A string of mass `0.250` kg is under a tension of 2 N. The length of the stretched string is 2 m. A transverse wave disturbance starts at one end of the string . How long will the disturbance take to reach the other end ?

To solve the problem, we will follow these steps: ### Step 1: Identify the given values - Mass of the string (m) = 0.250 kg - Tension in the string (T) = 2 N - Length of the string (L) = 2 m ### Step 2: Calculate the linear density (μ) The linear density (μ) is defined as the mass per unit length of the string.

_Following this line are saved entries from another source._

Relaxed structures from a DFT study of Sn(NMe2)4 adsorbed on bare W(110)

They can include metastable forms and reference structures, such as a clean host or a free molecule. Learned potentials proposed many of the starting structures, and made any amorphous part.

A slab (C8H24N4SnW64), relaxed in r2SCAN+rVV10 with the first 32 atoms held:
101
Lattice="10.9511 0 0 -3.6504 10.3248 0 0 0 31" pbc="T T F"
W 0.913 1.291 5
W 3.65 1.291 5
W 6.388 1.291 5
W 9.126 1.291 5
W 0 3.872 5
W 2.738 3.872 5
W 5.476 3.872 5
W 8.213 3.872 5
W -0.913 6.453 5
W 1.825 6.453 5
W 4.563 6.453 5
W 7.301 6.453 5
W -1.825 9.034 5
W 0.913 9.034 5
W 3.65 9.034 5
W 6.388 9.034 5
W 0 0 7.235
W 2.738 0 7.235
W 5.476 0 7.235
W 8.213 0 7.235
W -0.913 2.581 7.235
W 1.825 2.581 7.235
W 4.563 2.581 7.235
W 7.301 2.581 7.235
W -1.825 5.162 7.235
W 0.913 5.162 7.235
W 3.65 5.162 7.235
W 6.388 5.162 7.235
W -2.738 7.744 7.235
W 0 7.744 7.235
W 2.738 7.744 7.235
W 5.476 7.744 7.235
W 0.908 1.29 9.474
W 3.666 1.282 9.489
W 6.368 1.314 9.491
W 9.124 1.295 9.469
W 2.75 3.846 9.475
W 0 3.866 9.47
W 5.465 3.879 9.49
W 8.196 3.885 9.488
W -0.911 6.447 9.468
W 1.831 6.442 9.466
W 4.573 6.46 9.469
W 7.304 6.453 9.471
W -1.823 9.033 9.465
W 0.928 9.029 9.485
W 3.639 9.044 9.477
W 6.389 9.04 9.46
W 0.007 0.002 11.629
W 8.24 0.03 11.602
W 1.808 2.572 11.621
W 7.29 2.587 11.623
W 10.034 2.587 11.635
W -1.807 5.159 11.629
W 0.909 5.155 11.627
W 3.612 5.229 11.621
W -0.024 7.72 11.611
W -2.736 7.755 11.611
W 5.491 7.781 11.591
W -0.931 10.295 11.605
W 2.756 7.772 11.72
W 1.801 10.274 11.745
W 4.575 2.505 11.802
W 6.431 5.183 11.786
N 2.24 8.94 13.499
H 0.211 8.25 13.762
N 4.281 2.554 14.035
H 2.155 2.771 13.984
H 4.191 9.695 13.951
Sn 4.359 4.765 14.136
N 6.509 5.281 14.081
H 2.747 1.124 14.349
H 7.538 3.443 14.339
H 7.595 7.081 14.345
H 5.84 7.293 14.262
C 1.15 8.4 14.328
C 3.341 9.204 14.442
C 2.941 2.193 14.508
H 8.548 4.878 14.452
H 6.249 1.98 14.557
C 6.633 6.636 14.639
C 7.557 4.468 14.707
H 1.441 7.449 14.784
H 5.011 0.768 14.856
C 5.226 1.84 14.897
H 3.713 8.268 14.88
H 0.868 9.105 15.124
H 3.004 9.851 15.261
H 2.828 2.428 15.577
H 1.844 5.145 15.605
H 6.576 6.622 15.736
H 7.468 4.465 15.802
H 5.124 2.174 15.941
N 3.856 4.854 16.14
C 2.522 5.323 16.446
H 2.485 6.4 16.684
H 5.776 4.745 16.978
C 4.785 5.135 17.209
H 2.118 4.787 17.317
H 4.884 6.212 17.433
H 4.45 4.647 18.136

A slab (C8H24N4SnW64), relaxed in r2SCAN+rVV10 with the first 32 atoms held:
101
Lattice="10.9511 0 0 -3.6504 10.3248 0 0 0 31" pbc="T T F"
W 0.913 1.291 5
W 3.65 1.291 5
W 6.388 1.291 5
W 9.126 1.291 5
W 0 3.872 5
W 2.738 3.872 5
W 5.476 3.872 5
W 8.213 3.872 5
W -0.913 6.453 5
W 1.825 6.453 5
W 4.563 6.453 5
W 7.301 6.453 5
W -1.825 9.034 5
W 0.913 9.034 5
W 3.65 9.034 5
W 6.388 9.034 5
W 0 0 7.235
W 2.738 0 7.235
W 5.476 0 7.235
W 8.213 0 7.235
W -0.913 2.581 7.235
W 1.825 2.581 7.235
W 4.563 2.581 7.235
W 7.301 2.581 7.235
W -1.825 5.162 7.235
W 0.913 5.162 7.235
W 3.65 5.162 7.235
W 6.388 5.162 7.235
W -2.738 7.744 7.235
W 0 7.744 7.235
W 2.738 7.744 7.235
W 5.476 7.744 7.235
W 0.907 1.29 9.478
W 3.632 1.306 9.494
W 6.375 1.301 9.467
W 9.113 1.297 9.471
W 0.02 3.859 9.495
W 2.738 3.872 9.469
W 5.456 3.885 9.495
W 8.213 3.872 9.476
W -0.899 6.443 9.467
W 1.844 6.438 9.493
W 7.314 6.446 9.471
W 4.568 6.453 9.478
W -1.817 9.025 9.468
W 0.913 9.034 9.474
W 3.642 9.043 9.468
W 6.388 9.034 9.466
W 5.467 0.007 11.639
W 8.188 0.007 11.624
W 4.536 2.568 11.646
W 7.279 2.567 11.627
W -1.803 5.176 11.627
W 0.94 5.175 11.646
W -2.712 7.736 11.624
W 0.008 7.737 11.638
W 2.736 7.785 11.632
W 5.493 7.783 11.579
W -0.91 10.283 11.632
W 7.283 10.286 11.579
W 9.986 2.574 11.66
W 6.441 5.17 11.659
W 1.779 2.509 11.803
W 3.697 5.234 11.803
H 10.094 1.962 13.713
H 6.338 5.784 13.709
N 1.265 2.161 13.941
N 4.216 5.578 13.941
H 0.832 0.106 14.231
H 2.561 0.503 14.189
H -0.252 3.604 14.25
Sn 2.746 3.865 14.225
H 5.738 4.139 14.244
H 2.916 7.232 14.196
H 4.644 7.632 14.237
C -0.082 2.53 14.323
C 5.565 5.212 14.319
H 4.502 1.264 14.38
H 0.982 6.457 14.378
C 1.581 0.863 14.524
C 3.897 6.873 14.529
C 4.758 1.737 15.333
H 5.823 2.024 15.262
H -0.325 2.203 15.341
H 5.81 5.538 15.337
H -0.332 5.7 15.274
C 0.734 5.989 15.335
H 1.606 0.917 15.621
N 3.897 2.857 15.619
N 1.597 4.871 15.621
H 3.874 6.814 15.626
H 4.684 0.969 16.119
H 0.811 6.762 16.117
C 4.346 3.57 16.794
H 5.425 3.795 16.76
H 0.076 3.934 16.771
C 1.155 4.159 16.8
H 1.698 3.221 16.92
H 3.804 4.51 16.916
H 4.179 2.969 17.702
H 1.325 4.762 17.706

A slab (C8H24N4SnW64), relaxed in r2SCAN+rVV10 with the first 32 atoms held:
101
Lattice="10.9511 0 0 -3.6504 10.3248 0 0 0 31" pbc="T T F"
W 0.913 1.291 5
W 3.65 1.291 5
W 6.388 1.291 5
W 9.126 1.291 5
W 0 3.872 5
W 2.738 3.872 5
W 5.476 3.872 5
W 8.213 3.872 5
W -0.913 6.453 5
W 1.825 6.453 5
W 4.563 6.453 5
W 7.301 6.453 5
W -1.825 9.034 5
W 0.913 9.034 5
W 3.65 9.034 5
W 6.388 9.034 5
W 0 0 7.235
W 2.738 0 7.235
W 5.476 0 7.235
W 8.213 0 7.235
W -0.913 2.581 7.235
W 1.825 2.581 7.235
W 4.563 2.581 7.235
W 7.301 2.581 7.235
W -1.825 5.162 7.235
W 0.913 5.162 7.235
W 3.65 5.162 7.235
W 6.388 5.162 7.235
W -2.738 7.744 7.235
W 0 7.744 7.235
W 2.738 7.744 7.235
W 5.476 7.744 7.235
W 6.379 1.278 9.44
W 0.892 1.299 9.483
W 3.647 1.289 9.459
W 9.138 1.287 9.493
W -0.02 3.889 9.491
W 2.725 3.874 9.463
W 5.47 3.882 9.495
W 8.219 3.879 9.493
W 1.837 6.447 9.48
W 4.579 6.437 9.484
W 7.323 6.44 9.491
W -0.913 6.454 9.475
W -1.836 9.044 9.48
W 0.91 9.03 9.469
W 3.651 9.03 9.46
W 6.394 9.023 9.464
W 2.751 0.017 11.624
W 5.479 0.005 11.619
W 7.269 2.537 11.64
W 1.833 2.608 11.59
W 4.56 2.551 11.604
W 0.953 5.179 11.634
W -2.736 7.787 11.633
W 0.022 7.777 11.602
W 2.75 7.763 11.624
W 5.5 7.76 11.593
W 4.537 10.313 11.603
W 0.037 0.028 11.717
W 3.664 5.208 11.713
W 10.011 2.533 11.782
W 6.353 5.114 11.791
W -1.793 5.215 11.753
N -0.36 1.152 13.511
N 4.85 5.191 13.507
H 1.549 2.077 13.848
H 8.64 0.336 13.893
H 4.705 3.075 13.859
Sn 8.084 3.629 13.933
H 5.118 7.288 13.871
N -1.633 5.417 14.056
H 0.19 4.369 14.243
H 0.342 6.141 14.221
H 7.668 6.705 14.316
H -1.701 7.512 14.311
C 9.583 0.572 14.411
C 0.742 1.559 14.392
C 4.618 4.037 14.391
C 4.858 6.358 14.401
C -0.275 5.298 14.584
C -2.246 6.609 14.641
H 3.611 4.088 14.824
H 1.207 0.69 14.878
H 3.871 6.52 14.854
H 6.31 9.973 14.865
H 9.318 1.281 15.209
H 0.376 2.245 15.169
H 5.362 4.007 15.197
H 5.596 6.216 15.202
H 6.338 1.756 15.359
H -0.255 5.326 15.682
H -2.214 6.584 15.74
N 7.62 3.323 15.933
C 6.894 2.106 16.234
H 7.552 1.282 16.556
H 9.009 4.643 16.78
H 6.174 2.279 17.047
C 8.511 3.701 17.005
H 9.288 2.944 17.215
H 7.943 3.841 17.936

A slab (C8H24N4SnW64), relaxed in rev-vdW-DF2 with the first 32 atoms held:
101
Lattice="10.9873 0 0 -3.6624 10.3589 0 0 0 31.1023" pbc="T T F"
W 0.916 1.295 5.016
W 3.662 1.295 5.016
W 6.409 1.295 5.016
W 9.156 1.295 5.016
W 0 3.885 5.016
W 2.747 3.885 5.016
W 5.494 3.885 5.016
W 8.24 3.885 5.016
W -0.916 6.474 5.016
W 1.831 6.474 5.016
W 4.578 6.474 5.016
W 7.325 6.474 5.016
W -1.831 9.064 5.016
W 0.916 9.064 5.016
W 3.662 9.064 5.016
W 6.409 9.064 5.016
W 0 0 7.259
W 2.747 0 7.259
W 5.494 0 7.259
W 8.24 0 7.259
W -0.916 2.59 7.259
W 1.831 2.59 7.259
W 4.578 2.59 7.259
W 7.325 2.59 7.259
W -1.831 5.179 7.259
W 0.916 5.179 7.259
W 3.662 5.179 7.259
W 6.409 5.179 7.259
W -2.747 7.77 7.259
W 0 7.77 7.259
W 2.747 7.77 7.259
W 5.494 7.77 7.259
W 0.912 1.295 9.505
W 3.643 1.311 9.52
W 6.394 1.306 9.498
W 9.143 1.301 9.498
W 0.021 3.87 9.522
W 2.747 3.885 9.499
W 5.473 3.899 9.522
W 8.241 3.885 9.502
W -0.9 6.463 9.497
W 1.851 6.458 9.52
W 4.582 6.474 9.505
W 7.338 6.469 9.498
W -1.824 9.054 9.495
W 0.916 9.064 9.5
W 3.655 9.074 9.495
W 6.409 9.064 9.492
W 5.513 7.811 11.615
W 7.305 10.317 11.615
W 5.484 0.007 11.674
W 8.214 0.005 11.661
W 4.544 2.577 11.682
W 7.301 2.574 11.661
W 10.014 2.581 11.681
W -1.808 5.195 11.66
W 0.949 5.192 11.682
W 6.467 5.188 11.681
W -2.721 7.764 11.661
W 0.01 7.763 11.673
W 2.746 7.813 11.661
W -0.914 10.315 11.661
W 1.782 2.509 11.844
W 3.712 5.261 11.844
H 10.074 2.016 13.758
H 6.407 5.748 13.761
N 1.226 2.171 13.982
N 4.268 5.596 13.983
H 0.766 0.115 14.3
H 2.508 0.497 14.272
H -0.262 3.662 14.263
Sn 2.747 3.884 14.286
H 5.755 4.102 14.261
H 2.989 7.272 14.274
H 4.733 7.651 14.303
H 4.466 1.261 14.448
C -0.115 2.579 14.361
C 5.608 5.186 14.361
H 1.031 6.509 14.429
C 1.523 0.876 14.594
C 3.974 6.892 14.596
H -0.316 5.781 15.329
C 4.726 1.722 15.415
H 5.805 1.993 15.355
H -0.367 2.275 15.394
H 5.859 5.487 15.395
C 0.764 6.051 15.395
H 1.532 0.952 15.699
N 3.88 2.855 15.711
N 1.607 4.918 15.701
H 3.965 6.814 15.7
H 4.634 0.94 16.199
H 0.851 6.836 16.178
H 5.432 3.79 16.844
H 0.048 3.99 16.831
C 4.344 3.569 16.885
C 1.136 4.21 16.876
H 1.676 3.262 17.012
H 3.802 4.516 17.015
H 4.182 2.96 17.8
H 1.295 4.822 17.788

A slab (C8H24N4SnW64), relaxed in vdW-DF2 with the first 32 atoms held:
101
Lattice="11.2424 0 0 -3.7475 10.5994 0 0 0 31.8246" pbc="T T F"
W 0.937 1.325 5.133
W 3.747 1.325 5.133
W 6.558 1.325 5.133
W 9.369 1.325 5.133
W 0 3.975 5.133
W 2.811 3.975 5.133
W 5.622 3.975 5.133
W 8.431 3.975 5.133
W -0.937 6.625 5.133
W 1.873 6.625 5.133
W 4.684 6.625 5.133
W 7.495 6.625 5.133
W -1.874 9.274 5.133
W 0.937 9.274 5.133
W 3.747 9.274 5.133
W 6.558 9.274 5.133
W 0 0 7.427
W 2.811 0 7.427
W 5.622 0 7.427
W 8.431 0 7.427
W -0.937 2.65 7.427
W 1.873 2.65 7.427
W 4.684 2.65 7.427
W 7.495 2.65 7.427
W -1.874 5.299 7.427
W 0.937 5.299 7.427
W 3.747 5.299 7.427
W 6.558 5.299 7.427
W -2.811 7.95 7.427
W 0 7.95 7.427
W 2.811 7.95 7.427
W 5.622 7.95 7.427
W 0.937 1.324 9.73
W 3.722 1.347 9.749
W 6.54 1.338 9.723
W 9.354 1.33 9.719
W 2.811 3.975 9.732
W 8.432 3.975 9.716
W -0.919 6.612 9.723
W 1.9 6.603 9.749
W 4.684 6.625 9.73
W 7.509 6.619 9.719
W -1.866 9.262 9.718
W 0.937 9.274 9.72
W 3.74 9.286 9.718
W 6.558 9.275 9.716
W 0.028 3.956 9.751
W 5.594 3.994 9.751
W 5.609 0.01 11.943
W 8.406 0.008 11.934
W 7.469 2.643 11.935
W 10.246 2.633 11.92
W -1.848 5.306 11.935
W 6.619 5.317 11.92
W -2.784 7.942 11.934
W 0.013 7.939 11.943
W 2.813 7.993 11.925
W 5.642 7.989 11.889
W -0.939 10.555 11.925
W 7.474 10.559 11.889
W 4.649 2.65 11.961
W 0.973 5.298 11.961
W 1.803 2.553 12.197
W 3.818 5.395 12.196
H 10.425 1.935 14.444
N 1.314 2.175 14.427
N 4.313 5.766 14.428
H 6.444 6.009 14.44
H 2.641 0.513 14.663
H 2.986 7.427 14.671
H 0.926 0.107 14.816
H -0.249 3.594 14.765
Sn 2.817 3.968 14.807
H 5.879 4.348 14.759
H 4.702 7.834 14.817
C -0.033 2.541 14.936
C 5.662 5.401 14.932
C 1.683 0.872 15.043
H 4.593 1.338 14.956
H 1.039 6.597 14.963
C 3.946 7.069 15.046
H 5.933 2.158 15.762
H -0.299 5.777 15.771
C 4.89 1.815 15.89
C 0.744 6.12 15.897
H -0.115 2.336 16.008
H 5.747 5.604 16.005
H 1.765 0.97 16.132
H 3.868 6.969 16.136
N 3.972 2.897 16.259
N 1.662 5.037 16.263
H 4.899 1.042 16.675
H 0.738 6.891 16.683
H 5.528 3.862 17.388
H 0.109 4.072 17.394
C 4.46 3.599 17.457
C 1.177 4.332 17.461
H 1.742 3.417 17.636
H 3.894 4.513 17.637
H 4.348 2.95 18.339
H 1.294 4.979 18.344

A slab (C8H24N4SnW64), relaxed in rev-vdW-DF2 with the first 32 atoms held:
101
Lattice="10.9873 0 0 -3.6624 10.3589 0 0 0 31.1023" pbc="T T F"
W 0.916 1.295 5.016
W 3.662 1.295 5.016
W 6.409 1.295 5.016
W 9.156 1.295 5.016
W 0 3.885 5.016
W 2.747 3.885 5.016
W 5.494 3.885 5.016
W 8.24 3.885 5.016
W -0.916 6.474 5.016
W 1.831 6.474 5.016
W 4.578 6.474 5.016
W 7.325 6.474 5.016
W -1.831 9.064 5.016
W 0.916 9.064 5.016
W 3.662 9.064 5.016
W 6.409 9.064 5.016
W 0 0 7.259
W 2.747 0 7.259
W 5.494 0 7.259
W 8.24 0 7.259
W -0.916 2.59 7.259
W 1.831 2.59 7.259
W 4.578 2.59 7.259
W 7.325 2.59 7.259
W -1.831 5.179 7.259
W 0.916 5.179 7.259
W 3.662 5.179 7.259
W 6.409 5.179 7.259
W -2.747 7.77 7.259
W 0 7.77 7.259
W 2.747 7.77 7.259
W 5.494 7.77 7.259
W 0.895 1.305 9.513
W 3.66 1.293 9.486
W 6.401 1.284 9.467
W 9.169 1.292 9.521
W -0.023 3.903 9.52
W 2.734 3.888 9.489
W 5.488 3.897 9.523
W 8.246 3.893 9.523
W -0.916 6.475 9.504
W 1.843 6.468 9.507
W 4.595 6.458 9.513
W 7.349 6.458 9.521
W -1.842 9.073 9.508
W 0.913 9.061 9.497
W 3.662 9.061 9.486
W 6.417 9.053 9.49
W 1.839 2.619 11.622
W 4.571 2.555 11.629
W 0.022 7.802 11.643
W 5.52 7.786 11.624
W 4.547 10.342 11.627
W 0.042 0.027 11.749
W 2.759 0.014 11.66
W 7.296 2.551 11.673
W 0.958 5.2 11.662
W 3.674 5.229 11.746
W -2.741 7.816 11.663
W 2.755 7.786 11.659
W 1.829 10.356 11.655
W 10.042 2.544 11.818
W 6.378 5.13 11.827
W -1.798 5.232 11.794
N 4.863 5.215 13.548
N -0.368 1.15 13.551
H 8.657 0.33 13.916
H 1.554 2.065 13.891
H 4.718 3.093 13.902
H 5.117 7.327 13.897
Sn 8.089 3.615 14.006
N -1.652 5.428 14.097
H 0.173 4.365 14.292
H 0.33 6.148 14.322
H 7.677 6.727 14.339
C 9.605 0.562 14.445
C 0.738 1.551 14.441
C 4.625 4.061 14.439
C 4.868 6.39 14.44
H -1.712 7.53 14.38
C -0.3 5.291 14.652
C -2.273 6.62 14.689
H 1.198 0.672 14.932
H 3.607 4.111 14.867
H 3.874 6.549 14.9
H 6.32 9.984 14.896
H 0.371 2.245 15.222
H 5.617 6.259 15.244
H 9.337 1.267 15.257
H 5.369 4.037 15.257
H 6.331 1.738 15.439
H -0.304 5.288 15.759
H -2.265 6.579 15.796
N 7.599 3.323 16.035
C 6.888 2.09 16.323
H 7.561 1.264 16.641
H 8.958 4.678 16.902
H 6.16 2.246 17.144
C 8.47 3.719 17.12
H 9.264 2.971 17.346
H 7.883 3.85 18.05

A slab (C8H24N4SnW64), relaxed in vdW-DF2 with the first 32 atoms held:
101
Lattice="11.2424 0 0 -3.7475 10.5994 0 0 0 31.8246" pbc="T T F"
W 0.937 1.325 5.133
W 3.747 1.325 5.133
W 6.558 1.325 5.133
W 9.369 1.325 5.133
W 0 3.975 5.133
W 2.811 3.975 5.133
W 5.622 3.975 5.133
W 8.431 3.975 5.133
W -0.937 6.625 5.133
W 1.873 6.625 5.133
W 4.684 6.625 5.133
W 7.495 6.625 5.133
W -1.874 9.274 5.133
W 0.937 9.274 5.133
W 3.747 9.274 5.133
W 6.558 9.274 5.133
W 0 0 7.427
W 2.811 0 7.427
W 5.622 0 7.427
W 8.431 0 7.427
W -0.937 2.65 7.427
W 1.873 2.65 7.427
W 4.684 2.65 7.427
W 7.495 2.65 7.427
W -1.874 5.299 7.427
W 0.937 5.299 7.427
W 3.747 5.299 7.427
W 6.558 5.299 7.427
W -2.811 7.95 7.427
W 0 7.95 7.427
W 2.811 7.95 7.427
W 5.622 7.95 7.427
W 0.916 1.334 9.739
W 3.747 1.32 9.705
W 6.554 1.319 9.69
W -0.029 3.994 9.746
W 2.799 3.978 9.708
W -0.937 6.625 9.731
W 1.888 6.616 9.731
W 4.701 6.608 9.74
W 7.523 6.603 9.747
W -1.887 9.285 9.732
W 0.934 9.271 9.719
W 3.744 9.272 9.705
W 6.566 9.265 9.71
W 9.383 1.324 9.75
W 5.617 3.988 9.753
W 8.44 3.986 9.763
W 2.821 0.01 11.93
W 4.676 2.601 11.884
W 1.894 2.689 11.883
W 0.977 5.319 11.924
W -2.806 7.993 11.926
W 0.018 7.976 11.925
W 2.816 7.964 11.929
W 5.653 7.981 11.885
W 1.87 10.594 11.925
W 4.641 10.578 11.882
W 0.051 0.023 12.049
W 7.476 2.626 11.975
W 3.753 5.356 12.046
W 10.284 2.598 12.1
W -1.844 5.347 12.105
W 6.518 5.254 12.111
N -0.355 1.119 13.927
N 4.919 5.341 13.921
H 8.942 0.264 14.313
H 1.556 2.049 14.288
H 4.742 3.224 14.305
H 5.183 7.451 14.287
Sn 8.208 3.603 14.44
N -1.756 5.461 14.512
C 9.868 0.514 14.84
C 0.761 1.532 14.833
C 4.669 4.179 14.835
H 0.08 4.4 14.752
C 4.935 6.532 14.827
H 7.834 6.783 14.781
H 0.224 6.16 14.886
H -1.82 7.548 14.952
C -0.408 5.296 15.132
C 8.842 6.639 15.164
H 1.216 0.659 15.32
H 3.66 4.249 15.261
H 3.952 6.684 15.293
H 6.514 10.192 15.289
H 9.605 1.208 15.648
H 0.388 2.21 15.612
H 5.68 6.394 15.621
H 5.399 4.162 15.651
H 6.36 1.776 15.955
H -0.476 5.228 16.225
H 8.795 6.513 16.253
N 7.69 3.327 16.532
C 6.976 2.07 16.809
H 7.652 1.229 17.04
H 9.074 4.639 17.443
C 8.603 3.675 17.626
H 6.312 2.199 17.676
H 9.399 2.926 17.79
H 8.04 3.754 18.567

It can be calculated using the formula: \[ \mu = \frac{m}{L} \] Substituting the values: \[ \mu = \frac{0.250 \, \text{kg}}{2 \, \text{m}} = 0.125 \, \text{kg/m} \] ### Step 3: Calculate the velocity (v) of the wave The velocity of a transverse wave on a string is given by the formula: \[ v = \sqrt{\frac{T}{\mu}} \] Substituting the values of tension and linear density: \[ v = \sqrt{\frac{2 \, \text{N}}{0.125 \, \text{kg/m}}} \] Calculating the value: \[ v = \sqrt{16} = 4 \, \text{m/s} \] ### Step 4: Calculate the time (t) taken for the disturbance to travel the length of the string The time taken for the wave to travel a distance is given by the formula: \[ t = \frac{L}{v} \] Substituting the values: \[ t = \frac{2 \, \text{m}}{4 \, \text{m/s}} = 0.5 \, \text{s} \] ### Final Answer The disturbance will take **0.5 seconds** to reach the other end of the string. ---